Tan's controversial status means that his music always attracts wide attention from both admirers and detractors.

As soon as the movie premiered in Shenzhen in south China's Guangdong Province in October, the controversial reviews followed.

Some said the music was "too rich," weighing down the movie itself. Some thought the soundtrack sounded similar to that of Crouching Tiger, Hidden Dragon.

Tan's answer is, "After seeing the movie, you would perhaps be disappointed, or you would be amazed, but one point is that you should have your own understanding."

In his words, the soundtrack is "a feast to the ears" but not "too rich."

"Zhang Yimou's movie is an epic with gorgeous scenes. To match the stirring scenes, I structured the music like an opera including an overture. The music itself tells the story, and in every second, the music develops following the movements of the scenes," Tan said.

"As the composer, my responsibility is to tell the audiences through the soundtrack what the director wants to tell them, but could not express visually," he said. "So the soundtrack does not overweigh the pictures but helps develop the plot and express the characters' emotions."

He said, to suit the movie as well as he can, he first outlined a map of the music according to the story, then he found the rhythms, notes and tunes to fit each scene.

To differentiate the soundtrack of Hero from that of Crouching Tiger, Hidden Dragon, Tan made two metaphors: One is that the previous is his son, while the latter is his daughter; the other metaphor is that previous is the running hand in Chinese calligraphy while the latter is a splash-ink painting.

"The style of An Lee's movie and Zhang Yimou's are very different, naturally the two soundtracks are different from each other," he said.

In his eyes, Crouching Tiger, Hidden Dragon is of the southern China style and its emotion is soft and introverted. In contrast, Hero is of northern China and it depicts power and heroism.

The music for the former is delicate, lyrical and single-line while the latter is complicated and structured, mixing romanticism and heroism.

The music for Hero is complex. Taking Gone with the Leaves as an example, when the soprano vocalist emphasizes the fight between two women, Perlman plays the yang violin like the figures of the two men entangled with the two women.

Besides the yin and yang violins, the taiko drums, the guqin, the soprano and 50 basses, Tan made full use of Chinese instruments such as the nao (cymbals) and matouqin, the Mongolian horse-headed stringed-instrument, and various musical elements including Errenzhuan, folk melody in Northeast China and Qinqiang, a local opera of Northwest China's Shaanxi Province.

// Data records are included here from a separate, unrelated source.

Simulation summary

HISS predicts that V_O + N near the interface of a-SiO2 on a-InGaZnO4 (model 2) (distance from interface 1 into the amorphous SiO2: 1.7 Å) (remark: one site in one model; a nearby site is lower; a lower state of another sort isn't counted; includes a wider rearrangement of the stack; not checked against measurements) has a binding energy (positive if bound) relative to a free N atom (charge +1 before and after) of 4.81 eV. HISS predicts that N on O's site with added F near the interface of amorphous Al2O3 on amorphous InGaZnO4 (0.2 Å into the amorphous InGaZnO4 from interface 1) (remark: one site in one model; a metastable level in HSE06; the glass itself may hold the carrier; the same calculation in HSE06 missed its lab check) has a transition level above valence band of amorphous InGaZnO4 (0/-1) of 3.16 eV and a transition level above valence band of amorphous InGaZnO4 (-1/-2) of 3.06 eV.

crystal	symmetry	system	functional	remark	result	measured
AuCuZn$_2$	Pmmn	-	r2SCAN meta-GGA	-	volume 14.1 Å³/atom	AuCuZn2 (Fm-3m): volume = 14.38 Å³/atom (diffraction)
MgCd$_2$SeTe$_2$	Cm	P = 8 GPa	evGW0@PBEsol	-	computed band gap 2.38 eV	-
CaMg$_5$As$_4$	P-3m1	-3% isotropic strain within the (10-10) plane	HSE06 hybrid DFT	-	lattice constant c 13.43 Å; density 3.572 g/cm³; mean distance to the nearest neighbour 2.663 Å; shortest distance from Ca to its first shell of neighbours 2.992 Å; longest distance from Ca to its first shell of neighbours 3.082 Å; strain normal to the (10-10) plane 2.346 %	-
Li$_2$InAlS$_4$	I-4	-	r²SCAN+D3(BJ)	-	mean electron effective mass 0.40 m_e	-
fluorine	R-3m	P = 6 GPa	RS-DDH	-	computed band gap 8.50 eV	-
Nb$_3$WO$_8$	Pm-3m	ε = +2.4% along [111], all other strain components zero	r2SCAN meta-GGA	-	mean distance to the nearest neighbour 2.130 Å; shortest distance from W to its first shell of neighbours 2.114 Å; longest distance from W to its first shell of neighbours 2.131 Å	-
CaZnOS	P63mc	-	DSH	-	computed smallest direct gap 4.801 eV	band gap = 3.7 eV (hexagonal)
bismuth selenobromide	P2$_1$/m	lattice parameters set to BiTeBr values	PET-MAD-S 1.6+D3(BJ) (machine-learned potential)	-	lowest optical phonon at the zone centre (negative if imaginary) 30.73 cm⁻¹	-
Y$_6$In$_2$O	Fm-3m	-	DFT (PBEsol)	-	Poisson's ratio (Hill average) 0.261; longitudinal speed of sound in a polycrystal 4.454 km/s; transverse speed of sound in a polycrystal 2.534 km/s; elastic Debye temperature 289.7 K	-
antimony(III) oxide	P31c	-	r2SCAN meta-GGA	-	density 6.030 g/cm³; mean distance to the nearest neighbour 1.988 Å; lattice constant a 7.900 Å; lattice constant c 5.942 Å; mean distance from the Sb site to its first shell of neighbours 2.239 Å	Sb2O3 (phase not stated): density = 5.67 g/cm³ (printed as specific gravity)
Hf2NbN	Cmmm	-	HISS	-	computed band gap 0.00 eV	-
CsScTe$_2$	P6$_3$/mmc	-	HSE06 hybrid DFT	-	volume 36.0 Å³/atom	-
Zn$_2$TiPbO$_6$	R3	-	WC	without LO-TO splitting	highest zone-center phonon frequency 660 cm-1	-
ZrSnSe$_3$Te	P3m1	-	LDA+SOC	-	density of states within about 0.2 eV of the Fermi level 0.221 states/eV per atom	-
PbSnSSe	R3m	P = 2 GPa	PET-OMAD-S (machine-learned potential)	without LO-TO splitting	highest zone-center phonon frequency 222 cm-1	-
CsSnH	Ama2	strained +1.5% in shear between [010] and [100]	DD-r²SCANH	-	computed band gap 1.43 eV	-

First-principles data

VWCN [P3m1, No. 156]
functional: PET-OMat-S (machine-learned potential)
elastic constant C44: 196.7 GPa
Poisson's ratio (Hill average): 0.223
longitudinal speed of sound in a polycrystal: 7.624 km/s
transverse speed of sound in a polycrystal: 4.554 km/s
elastic Debye temperature: 702.2 K

Ca2RuNiGe2 [P-4m2]
functional: r²SCAN+rVV10
volume: 19.3 Å³ per atom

First-principles data

compound & symmetry & case & theory & remark & result \\
\hline
TiPt3 & Cmmm & Zr substituting for Ti, under -0.5% of biaxial strain in the (110) plane, 25% Zr & DFT (PBE) & - & density of states within about 0.4 eV of the Fermi level 0.438 states/eV per atom \\
trigonal ordered Sn$_{0.375}$Si$_{0.125}$Ge$_{0.5}$ & P3m1, no. 156 & neutral point defect v$_{\mathrm{Ge}}$ (site 2 of 4), 32 atoms/cell & r²SCAN+rVV10 & - & density of states within about 0.4 eV of the Fermi level 0.194 states/eV per atom \\
monoclinic Hf$_2$TiN$_3$ & C2/m, no. 12 & - & DFT-LDA & - & density of states within about 0.4 eV of the Fermi level 0.376 states/eV per atom \\
trigonal MoSi$_4$C$_5$ & P3m1, no. 156 & point defect B$_{\mathrm{Si}}$ (site 4 of 4), sublattice concentration 1/16 & DFT (PBEsol) & - & density of states within about 0.4 eV of the Fermi level 0.200 states/eV per atom \\
Be2YNbSi2 & P-3m1 & neutral Be-on-Si antisite, 24-atom cell & DFT (PBEsol) & - & density of states within about 0.4 eV of the Fermi level 0.293 states/eV per atom \\
R8 Ge & - & point defect Al$_{\mathrm{Ge}}$ (site 1 of 2), sublattice concentration 1/32 & optB86b-vdW & - & density of states within about 0.4 eV of the Fermi level 0.155 states/eV per atom \\
A15 Mo$_3$Os & - & point defect Fe$_{\mathrm{Os}}$, sublattice concentration 1/8 & DFT (PBEsol) & - & density of states within about 0.4 eV of the Fermi level 0.957 states/eV per atom; spin polarisation near the Fermi level 1.62 %; net spin moment of the cell 2.111 μB; largest spin moment on one atom 1.892 μB \\
trigonal ordered Si$_{0.5}$Sn$_{0.5}$ & P3m1, no. 156 & point defect As$_{\mathrm{Sn}}$ (site 4 of 6), sublattice concentration 1/18 & DFT (PBEsol) & doubtful & density of states within about 0.4 eV of the Fermi level 0.192 states/eV per atom \\
CrCo2Si & Fm-3m & - & DFT-LDA & - & density of states within about 0.4 eV of the Fermi level 0.885 states/eV per atom; spin polarisation near the Fermi level 46.05 %; largest spin moment on one atom 1.967 μB \\
WMoGeSi3 & P4mm & - & PW91 & - & density of states within about 0.4 eV of the Fermi level 0.140 states/eV per atom \\
orthorhombic TiNbGe$_2$ & Amm2, no. 38 & - & DFT (PBEsol) & - & density of states within about 0.4 eV of the Fermi level 0.597 states/eV per atom \\
nickeline (NiAs) & P6$_3$/mmc, no. 194 & (11$\bar{2}$0)-oriented surface, 5.4 Å slab & DFT (PBEsol) & - & density of states within about 0.4 eV of the Fermi level 0.639 states/eV per atom \\
cubic PdSbSe & P2$_1$3, no. 198 & - & AM05 & - & density of states within about 0.4 eV of the Fermi level 0.395 states/eV per atom \\
rhombohedral Si$_2$CGe & R3m, no. 160 & - & DFT (PBEsol) & - & density of states within about 0.4 eV of the Fermi level 0.211 states/eV per atom \\
hexagonal TiO & P$\bar{6}$2m, no. 189 & point defect Zr$_{\mathrm{Ti}}$ (6-fold site), sublattice concentration 1/18 & DFT (PBE) & - & density of states within about 0.4 eV of the Fermi level 0.205 states/eV per atom \\
orthorhombic MgAl$_2$ & Cmcm, no. 63 & neutral point defect v$_{\mathrm{Mg}}$, 36 atoms/cell & DFT (r2SCAN) & - & density of states within about 0.4 eV of the Fermi level 0.412 states/eV per atom \\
Simulation summary

With PET-OMat-S+D3(BJ) (machine-learned potential), we obtain for Cu4 In4 S4 Se3 Te1 [P1] a ΔEf of -0.4 eV per atom. Calculations on In2 S1 Se1 Te1 [Cm] with DFT (LDA) (remark: doubtful: it includes the strain energy of another functional's geometry) yield a ΔEf of -0.4 eV per atom. Calculations on Mg2HgSe2Te [Cmc21] with DFT (LDA) (remark: doubtful: it includes the strain energy of another functional's geometry) yield a ΔEf of -0.8 eV per atom. With PET-OMat-S (machine-learned potential), we obtain for Ir2 Mg1 Zn6 [R-3m] a ΔEf of -0.2 eV per atom. With DFT-PBEsol, we obtain for Zr6MnPb2 [P-62m] a ΔEf of -0.2 eV per atom. With rev-vdW-DF2, we obtain for an isolated sheet of Pd2 S1 Se1 Te2 [P3m1] (1 layer) (remark: doubtful: it includes the strain energy of another functional's geometry) a ΔEf of -0.2 eV per atom. With MACE-MPA-0 (machine-learned potential), we obtain for Hf1 Ru4 Zr5 [P4/mmm] a ΔEf of -0.5 eV per atom. Calculations on Ba1 Ga2 In2 Mg1 [P-3m1] with MACE-MPA-0 (machine-learned potential) yield a ΔEf of -0.3 eV per atom. Calculations on Ni2 Pd1 V4 [Cmmm] with mBEEF (remark: doubtful: it includes the strain energy of another functional's geometry) yield a ΔEf of -0.1 eV per atom. Calculations on Ge1 Ni4 Si1 Sr2 [P-3m1] with GAM (remark: doubtful: it includes the strain energy of another functional's geometry) yield a ΔEf of -0.2 eV per atom. Calculations on Pd5 Sn1 Y1 [P4/mmm] with r2SCAN+D3(BJ) yield a ΔEf of -0.7 eV per atom. With DFT-HSE06, we obtain for zinc silicate-V (remark: doubtful: it includes the strain energy of another functional's geometry) a ΔEf of -2.1 eV per atom. In experiments on Zn2SiO4 (willemite, R-3), the formation enthalpy is -391.9 kcal/mol (298 K). Calculations on Au1 In2 Ni1 Pd1 [P3m1] with BLYP (remark: doubtful: it includes the strain energy of another functional's geometry) yield a ΔEf of -0.2 eV per atom. With TPSS, we obtain for BaSn2Te3 [C2/c] (remark: doubtful: it includes the strain energy of another functional's geometry) a ΔEf of -0.8 eV per atom. Calculations on Li1 O2 Sb1 [P2_1/m] with PBEsol+D3(BJ) (remark: doubtful: it includes the strain energy of another functional's geometry) yield a ΔEf of -1.6 eV per atom. With DFT-PBEsol, we obtain for Bi1 F1 S1 [P6_3mc] a ΔEf of -1.3 eV per atom.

He even taught the taiko drum players to play the drums with finger skills of playing the pipa. In the overture, he asked the bass to produce a strangely profound and the hoarse sound by pronouncing feng (wind) in the local dialect in Shaanxi.

All these ideas come from Tan's imaginative mind and his wide range of musical conception.

"In history, every industrial revolution would promote the development of music in all the aspects, from the styles, structures, languages and instruments," said Tan.

"Now we are at a time when you sit at the desk with a computer on it, and the desk is the whole world for you. People in the global village with different cultural backgrounds are in contact with each other as never before. New expressive languages are being created that cross cultures, ages, and disciplines. So what type of music is being made out of this convergence?"

Tan himself gives the answer by writing music linking rituals with the concert hall, the avant garde with ancient spirituality, and bringing the stillness of nature to the chaos of the computer age. "I am not afraid of being controversial, on the contrary, I hope every composition is a challenge to myself as well as to society," he said.